Teenagers Team Up With Law Enforcement to Create Educational Pamphlet

It’s always a positive sign when teenagers become actively engaged and involved in their communities, which is exactly what happened recently in Dayton, Ohio. Inspired by a 70-page pamphlet created by Richard Biehl several years ago that addresses how to “talk and work with police,” teens in Montgomery County have produced a new guide that makes things easier for the end reader to understand.

Beihl, who is Dayton’s Police Chief, felt that the only way to bridge the gap between police and teens who are skeptical of their authority was to properly educate them and let them know that police aren’t the “bad guys” who abuse their powers.

While Beihl’s original pamphlet was popular, the newest version is receiving rave reviews in the community. The new pamphlet, which was written in partnership with the local police department, also sheds light on the most common issues that arise between teens and police, as well as things like cyberbullying, sexting and hate crimes. Confusing police terms were removed and replaced with content that makes sense to younger demographics.

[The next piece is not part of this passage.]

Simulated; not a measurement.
{"formula": "CeHo3S6", "space_group": "P2_1/m", "property": "Bader charges", "method": {"name": "r²SCAN, with Bader's analysis of the density", "program": "our DFT code", "known_error": "In our tests on ten compounds of lanthanides with 4f in the core, our DFT code's charge on the lanthanide was 0.03 to 0.08 e higher than VASP's, and no other element's differed by more."}, "notes": ["Sites are numbered by element in the order of the structure's list, and are given only where an element's atoms differ by 0.05 e or more.", "A Bader charge is not an oxidation state: in a salt it's usually smaller, and in an alloy it also counts how the atoms share the space.", "Our own script averages the atoms' charges, and gives any maximum of the density on a bond between two like atoms of a non-metal or metalloid to those atoms.", "The remaining notes are on the crystal's structure and ground state.", "Ho is calculated as trivalent, with its 4f electrons held in the core, so their moment and levels are left out. Its PAW file is pslibrary's, regenerated with an added f projector that was set by agreement with VASP.", "r²SCAN leaves the 4f electron of trivalent Ce at the Fermi level, which can make an insulator a metal. A partly filled 4f shell has several states in r²SCAN, and a calculation can end in one that is up to 0.1 eV per atom above the lowest.", "Beside the open 4f shell of trivalent Ce, Eu or Yb, the gap in r²SCAN usually opens at the 4f levels, and was 4 to 8 times too narrow in our tests on five oxides.", "r²SCAN can choose the wrong magnetic order, or give one to a crystal that really has none."], "caution": "The crystal's structure or ground state is in some doubt; see the notes after the results.", "structure": {"cell": {"a": 11.041, "b": 3.98, "c": 11.305, "beta": 108.8}, "sites": [["Ce", "2e", 0.0494, 0.25, 0.1944], ["Ho", "2e", 0.1611, 0.25, 0.587], ["Ho", "2e", 0.4422, 0.25, 0.3331], ["Ho", "2e", 0.6792, 0.25, 0.0015], ["S", "2e", 0.1192, 0.25, 0.9631], ["S", "2e", 0.394, 0.25, 0.558], ["S", "2e", 0.478, 0.25, 0.1115], ["S", "2e", 0.7329, 0.25, 0.7714], ["S", "2e", 0.8033, 0.25, 0.2511], ["S", "2e", 0.9178, 0.25, 0.5928]], "relaxed_in": "r²SCAN", "starting_structure": "a calculated one from the Materials Project"}, "values": {"mean_charges_e": {"Ce": 1.9, "Ho": 1.98, "S": -1.31}, "charges_of_unlike_sites_e": {"S1": -1.28, "S2": -1.34, "S3": -1.29, "S4": -1.32, "S5": -1.28, "S6": -1.33}, "mean_basin_volumes_Å3": {"Ce": 19.9, "Ho": 15.3, "S": 28.2}}, "ground_state": {"method": "r²SCAN", "program": "our DFT code", "energy_above_hull_meV_per_atom": 0, "magnetic_order_without_the_4f_moments_of_Ho": "ferromagnetic", "kind_of_order_is_decided_in_this_method": false}, "notes_on_the_results": {"notes": ["The remaining notes are on the crystal's structure and ground state.", "The magnetic order is undecided, since the lowest states are too close to rank with confidence.", "The gap depends on the order: in r²SCAN and on the same k-points, another state, with opposed spins and no net moment, has a gap that is 0.06 eV wider."]}, "run_times": {"this_property": ["Our DFT code, r²SCAN single point with Bader charges, with its SCF unconverged (40 atoms, 48 k-points, spin-polarised): 9.4 min on 16 vCPUs (AMD EPYC).", "Our DFT code, r²SCAN single point with Bader charges (40 atoms, 48 k-points, spin-polarised): 12 min on 32 vCPUs (AMD EPYC).", "Together these used 9.1 vCPU-hours."]}}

Long blocks of text were replaced with bullet points, which is easier for teens to read and digest.

Kairun Kelly, who works with the Young Adults Focus Council 4 Young Adults, feels that the most important information presented in the guide is how to behave if arrested, since most teenagers are not familiar with the appropriate way of talking to a police officer.

“If you really reach this to the right crowd and to the right people and get it out there, then this can really help reduce the crime level around this area,” she added.

Over five thousand pamphlets have already been printed, and due to its success thus far, the group is now looking to write another pamphlet, which will be written for students in middle school.